Star Jackson's transfer to Georgia State has drawn a lot of attention, primarily because of when it occurred (which was after Saban accepted more signed letters of intent then he had room for when he accepted them AND after Jackson spent the summer competing against a new QB recruit 5* Sims for a spot on the roster) and the circumstances surrounding his transfer.
His comment regarding Alabama and calling it a machine rings a bell for us because one of the first posts on this site was about a man named William Bradford Huie. Huie wrote a spectacular piece on his Alma Mater in 1941 called How to Keep Football Stars in College, and in his piece he refers to Alabama as a machine.

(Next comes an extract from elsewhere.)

{"material": "amorphous Si₀.₇Sc₀.₃O₁.₈₅ on 4H-SiC", "family": "amorphous insulators on GaN and silicon carbide", "design": {"channel": "4H-SiC", "host": "Si", "guest": "Sc", "share": 0.3, "nitrogen": 0}, "what": "one periodic stack of amorphous Si₀.₇Sc₀.₃O₁.₈₅ and 4H-SiC(0001), with two interfaces", "formula": "Sc12C120H24O86Si148", "method": "Quenched from the melt with the learned potential PET-MAD, and partly relaxed in r²SCAN with the channel's inner planes held. The barriers use this stack's line-up, HSE06 edges for the channel, and dielectric-dependent PBE0 edges for the vibrating glass. The channel is two mirrored halves, whose backs are capped with hydrogen and face each other across a gap.", "check_against_measurements": {"summary": "Barriers for holes were compared with 18 photoemission values from three groups, mostly of simple oxides on GaN. A change of insulator within one group's values was 0.63 eV off, against 1.03 eV for predicting no change, but among the metal oxides alone it was hardly better than predicting no change. Barriers for electrons failed the same check (1.6 eV off, no better than no change), and oxynitrides, the interface's own dipole and the other properties are unchecked.", "properties": {"barrier for holes": {"bar": "missed, with an error in a change of 0.63 eV, where 0.5 was allowed and predicting no change gives 1.03", "least_change_taken_as_resolved": "0.65 eV"}}, "failed": {"barrier for electrons": "an error in a change of 1.63 eV, against a bar of 0.50 and 1.60 for predicting no change"}}, "known_limit": "Against 12 measured cases on GaN and SiC, ten of this method's conduction edges were within about 0.8 eV, as often high as low. MgO's was about 3 eV too low, and that of an oxide of Al and Ti 1.5 eV too high. So a change in the barrier for electrons between insulators was no better than predicting none.", "caveats": ["By our own rule, a cell is partly crystallised if its cations' strongest Bragg peak is over half a perfect crystal's. Glassy ones have 0.15 to 0.4 of it, and some lie between.", "The hybrid's gaps of these glasses can miss those of real films by about 2 eV either way. Silica's is 9.9 eV against a measured 8.9 (Afanas'ev and Stesmans, 2000), and MgO's barriers on GaN are 2.3 eV for holes and 0.1 for electrons, against a measured 1.2 and 2.8 (Supardan and colleagues, 2019)."], "against_photoemission": "This very pair wasn't compared. In the check's SiO₂ on 4H-SiC, the insulator's conduction edge over the channel's valence edge is 0.13 eV above one group's measured value, and the barrier for holes is 0.88 eV above one group's measured value. This design may miss by another amount.", "quench_ps": 13.8, "partly_crystallised": false, "strongest_bragg_peak_of_the_cations": 0.225, "barriers_ev": {"electrons": 2.192, "holes": 2.926}, "r2scan_gap_at_one_k_point_ev": 2.772, "largest_force_left_ev_angstrom": 0.064, "structure_from_learned_potential": {"lattice_angstrom": [[9.228, 5.328, 0.0], [-9.228, 5.328, 0.0], [0.0, 0.0, 47.257]], "sites_fractional": [["Si", 0.9965, 0.4987, 0.5802], ["Si", 0.1649, 0.8321, 0.5808], ["Si", 0.9967, 0.0044, 0.581], ["Si", 0.1672, 0.337, 0.5797], ["Si", 0.3312, 0.6674, 0.5788], ["Si", 0.3293, 0.1673, 0.5807], ["Si", 0.4989, 0.5042, 0.5786], ["Si", 0.67, 0.8401, 0.5822], ["Si", 0.4974, 0.0003, 0.5776], ["Si", 0.6648, 0.3336, 0.5788], ["Si", 0.8313, 0.6668, 0.5799], ["Si", 0.8292, 0.1665, 0.5781], ["C", 0.1649, 0.6666, 0.5666], ["C", 0.3301, 0.0004, 0.567], ["C", 0.1656, 0.1693, 0.5671], ["C", 0.3315, 0.5023, 0.5654], ["C", 0.4991, 0.8334, 0.5672], ["C", 0.4976, 0.3344, 0.5672], ["C", 0.6661, 0.6711, 0.5672], ["C", 0.8317, 0.0021, 0.566], ["C", 0.6637, 0.1669, 0.565], ["C", 0.8309, 0.4992, 0.5661], ["C", 0.0003, 0.8368, 0.5676], ["C", 0.9985, 0.3327, 0.567], ["Si", 0.1662, 0.6667, 0.5267], ["Si", 0.3321, 0.9999, 0.5267], ["Si", 0.1663, 0.167, 0.5269], ["Si", 0.3328, 0.5005, 0.526], ["Si", 0.5002, 0.833, 0.5267], ["Si", 0.4995, 0.3335, 0.5267], ["Si", 0.6668, 0.6681, 0.527], ["Si", 0.833, 0.9999, 0.5266], ["Si", 0.6663, 0.1667, 0.5257], ["Si", 0.8329, 0.4998, 0.5265], ["Si", 0.0002, 0.8342, 0.5273], ["Si", 0.9999, 0.3331, 0.5267], ["C", 0.1667, 0.5, 0.5134], ["C", 0.3333, 0.8333, 0.5134], ["C", 0.1667, 1.0, 0.5134], ["C", 0.3333, 0.3333, 0.5134], ["C", 0.5, 0.6667, 0.5134], ["C", 0.5, 0.1667, 0.5134], ["C", 0.6667, 0.5, 0.5134], ["C", 0.8333, 0.8333, 0.5134], ["C", 0.6667, 1.0, 0.5134], ["C", 0.8333, 0.3333, 0.5134], ["C", 0.0, 0.6667, 0.5134], ["C", 0.0, 0.1667, 0.5134], ["Si", 0.1667, 0.5, 0.4733], ["Si", 0.3333, 0.8333, 0.4733], ["Si", 0.1667, 1.0, 0.4733], ["Si", 0.3333, 0.3333, 0.4733], ["Si", 0.5, 0.6667, 0.4733], ["Si", 0.5, 0.1667, 0.4733], ["Si", 0.6667, 0.5, 0.4733], ["Si", 0.8333, 0.8333, 0.4733], ["Si", 0.6667, 1.0, 0.4733], ["Si", 0.8333, 0.3333, 0.4733], ["Si", 0.0, 0.6667, 0.4733], ["Si", 0.0, 0.1667, 0.4733], ["C", 0.1667, 0.6667, 0.46], ["C", 0.3333, 0.0, 0.46], ["C", 0.1667, 0.1667, 0.46], ["C", 0.3333, 0.5, 0.46], ["C", 0.5, 0.8333, 0.46], ["C", 0.5, 0.3333, 0.46], ["C", 0.6667, 0.6667, 0.46], ["C", 0.8333, 0.0, 0.46], ["C", 0.6667, 0.1667, 0.46], ["C", 0.8333, 0.5, 0.46], ["C", 0.0, 0.8333, 0.46], ["C", 0.0, 0.3333, 0.46], ["Si", 0.1667, 0.6667, 0.42], ["Si", 0.3333, 0.0, 0.42], ["Si", 0.1667, 0.1667, 0.42], ["Si", 0.3333, 0.5, 0.42], ["Si", 0.5, 0.8333, 0.42], ["Si", 0.5, 0.3333, 0.42], ["Si", 0.6667, 0.6667, 0.42], ["Si", 0.8333, 0.0, 0.42], ["Si", 0.6667, 0.1667, 0.42], ["Si", 0.8333, 0.5, 0.42], ["Si", 0.0, 0.8333, 0.42], ["Si", 0.0, 0.3333, 0.42], ["C", 1.0, 0.5, 0.4069], ["C", 0.1667, 0.8333, 0.4069], ["C", 0.0, 0.0, 0.4069], ["C", 0.1667, 0.3333, 0.4069], ["C", 0.3333, 0.6667, 0.4069], ["C", 0.3333, 0.1667, 0.4069], ["C", 0.5, 0.5, 0.4069], ["C", 0.6667, 0.8333, 0.4069], ["C", 0.5, 1.0, 0.4069], ["C", 0.6667, 0.3333, 0.4069], ["C", 0.8333, 0.6667, 0.4069], ["C", 0.8333, 0.1667, 0.4069], ["Si", 1.0, 0.5, 0.3668], ["Si", 0.1667, 0.8333, 0.3668], ["Si", 0.0, 0.0, 0.3668], ["Si", 0.1667, 0.3333, 0.3668], ["Si", 0.3333, 0.6667, 0.3668], ["Si", 0.3333, 0.1667, 0.3668], ["Si", 0.5, 0.5, 0.3668], ["Si", 0.6667, 0.8333, 0.3668], ["Si", 0.5, 1.0, 0.3668], ["Si", 0.6667, 0.3333, 0.3668], ["Si", 0.8333, 0.6667, 0.3668], ["Si", 0.8333, 0.1667, 0.3668], ["C", 0.1667, 0.6667, 0.3534], ["C", 0.3333, 0.0, 0.3534], ["C", 0.1667, 0.1667, 0.3534], ["C", 0.3333, 0.5, 0.3534], ["C", 0.5, 0.8333, 0.3534], ["C", 0.5, 0.3333, 0.3534], ["C", 0.6667, 0.6667, 0.3534], ["C", 0.8333, 0.0, 0.3534], ["C", 0.6667, 0.1667, 0.3534], ["C", 0.8333, 0.5, 0.3534], ["C", 0.0, 0.8333, 0.3534], ["C", 0.0, 0.3333, 0.3534], ["H", 0.1667, 0.6667, 0.3308], ["H", 0.3333, 0.0, 0.3308], ["H", 0.1667, 0.1667, 0.3308], ["H", 0.3333, 0.5, 0.3308], ["H", 0.5, 0.8333, 0.3308], ["H", 0.5, 0.3333, 0.3308], ["H", 0.6667, 0.6667, 0.3308], ["H", 0.8333, 0.0, 0.3308], ["H", 0.6667, 0.1667, 0.3308], ["H", 0.8333, 0.5, 0.3308], ["H", 0.0, 0.8333, 0.3308], ["H", 0.0, 0.3333, 0.3308], ["Si", 0.0001, 0.5007, 0.001], ["Si", 0.163, 0.8367, 0.9991], ["Si", 0.9998, 0.0018, 0.0014], ["Si", 0.1643, 0.3352, 0.0012], ["Si", 0.3332, 0.6702, 0.9966], ["Si", 0.331, 0.1691, 0.0014], ["Si", 0.4978, 0.4959, 0.9983], ["Si", 0.6659, 0.8386, 0.9978], ["Si", 0.5026, 0.0085, 0.0001], ["Si", 0.6714, 0.3373, 0.0026], ["Si", 0.8369, 0.6744, 0.999], ["Si", 0.8369, 0.1695, 0.0012], ["C", 0.1677, 0.6705, 0.0118], ["C", 0.3324, 0.0017, 0.0126], ["C", 0.1658, 0.1697, 0.0141], ["C", 0.3344, 0.5035, 0.0117], ["C", 0.498, 0.837, 0.0117], ["C", 0.5008, 0.3341, 0.0139], ["C", 0.6646, 0.6675, 0.0109], ["C", 0.8328, 0.0014, 0.0134], ["C", 0.6698, 0.1689, 0.0143], ["C", 0.8359, 0.5069, 0.0133], ["C", 0.0002, 0.836, 0.0146], ["C", 1.0, 0.3355, 0.0151], ["Si", 0.1674, 0.6677, 0.0526], ["Si", 0.3329, 0.9997, 0.0531], ["Si", 0.1663, 0.1671, 0.0538], ["Si", 0.334, 0.5014, 0.0525], ["Si", 0.4992, 0.8336, 0.0524], ["Si", 0.5, 0.3338, 0.0536], ["Si", 0.6661, 0.6668, 0.0522], ["Si", 0.8329, 0.9999, 0.0533], ["Si", 0.6673, 0.1665, 0.0539], ["Si", 0.8342, 0.5019, 0.0534], ["Si", 0.9999, 0.8334, 0.0537], ["Si", 0.9999, 0.3335, 0.0541], ["C", 0.1667, 0.5, 0.0665], ["C", 0.3333, 0.8333, 0.0665], ["C", 0.1667, 1.0, 0.0665], ["C", 0.3333, 0.3333, 0.0665], ["C", 0.5, 0.6667, 0.0665], ["C", 0.5, 0.1667, 0.0665], ["C", 0.6667, 0.5, 0.0665], ["C", 0.8333, 0.8333, 0.0665], ["C", 0.6667, 1.0, 0.0665], ["C", 0.8333, 0.3333, 0.0665], ["C", 0.0, 0.6667, 0.0665], ["C", 0.0, 0.1667, 0.0665], ["Si", 0.1667, 0.5, 0.1066], ["Si", 0.3333, 0.8333, 0.1066], ["Si", 0.1667, 1.0, 0.1066], ["Si", 0.3333, 0.3333, 0.1066], ["Si", 0.5, 0.6667, 0.1066], ["Si", 0.5, 0.1667, 0.1066], ["Si", 0.6667, 0.5, 0.1066], ["Si", 0.8333, 0.8333, 0.1066], ["Si", 0.6667, 1.0, 0.1066], ["Si", 0.8333, 0.3333, 0.1066], ["Si", 0.0, 0.6667, 0.1066], ["Si", 0.0, 0.1667, 0.1066], ["C", 0.1667, 0.6667, 0.1199], ["C", 0.3333, 0.0, 0.1199], ["C", 0.1667, 0.1667, 0.1199], ["C", 0.3333, 0.5, 0.1199], ["C", 0.5, 0.8333, 0.1199], ["C", 0.5, 0.3333, 0.1199], ["C", 0.6667, 0.6667, 0.1199], ["C", 0.8333, 0.0, 0.1199], ["C", 0.6667, 0.1667, 0.1199], ["C", 0.8333, 0.5, 0.1199], ["C", 0.0, 0.8333, 0.1199], ["C", 0.0, 0.3333, 0.1199], ["Si", 0.1667, 0.6667, 0.1599], ["Si", 0.3333, 0.0, 0.1599], ["Si", 0.1667, 0.1667, 0.1599], ["Si", 0.3333, 0.5, 0.1599], ["Si", 0.5, 0.8333, 0.1599], ["Si", 0.5, 0.3333, 0.1599], ["Si", 0.6667, 0.6667, 0.1599], ["Si", 0.8333, 0.0, 0.1599], ["Si", 0.6667, 0.1667, 0.1599], ["Si", 0.8333, 0.5, 0.1599], ["Si", 0.0, 0.8333, 0.1599], ["Si", 0.0, 0.3333, 0.1599], ["C", 1.0, 0.5, 0.173],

"Three thousand hopeful young men have entered the University of Alabama to play football during the fifteen years I have been close to that machine. Fifteen hundred fell out by the end of the first semester. All of these initial casualties had played football in high school and had learned little else. When the athletic department dropped them, what could they do? Even if their parents could afford to send them to classes, they were not prepared. They had come to college prepared only to play football. Had football not robbed them of their opportunities in high school some of them might have worked out successful college careers."
More from his piece here. The problem back in the old days at Alabama was not the scholarship limit, but the 5-year eligibility rule.
"The Red Shirts composed the "suspension" squad. They were the fifty or more prospects who had already served their time on the freshman squad but had not yet been chosen for the varsity. You see, under the five-year eligibility rule in the Southeastern Conference a boy can play a year on the freshman squad, a year on some intermediate squad, and still play out his full three-year varsity career. Thus in the spring the coaches look over the varsity and see what is needed to fill the holes resulting from what the sports writers politely call "graduation." They look over the Red Shirts first since they are older and better developed. Then they pick up a few from the freshman squad. Next they consign the rest of the freshmen to the Red Shirt pool to grow and develop another year. The chaff portion of the Red Shirt squad is then fired off the pay roll, and the brain trust promptly allows them to flunk and fall out of school. This fate will already have caught up with more than a hundred freshmen before the end of the first semester."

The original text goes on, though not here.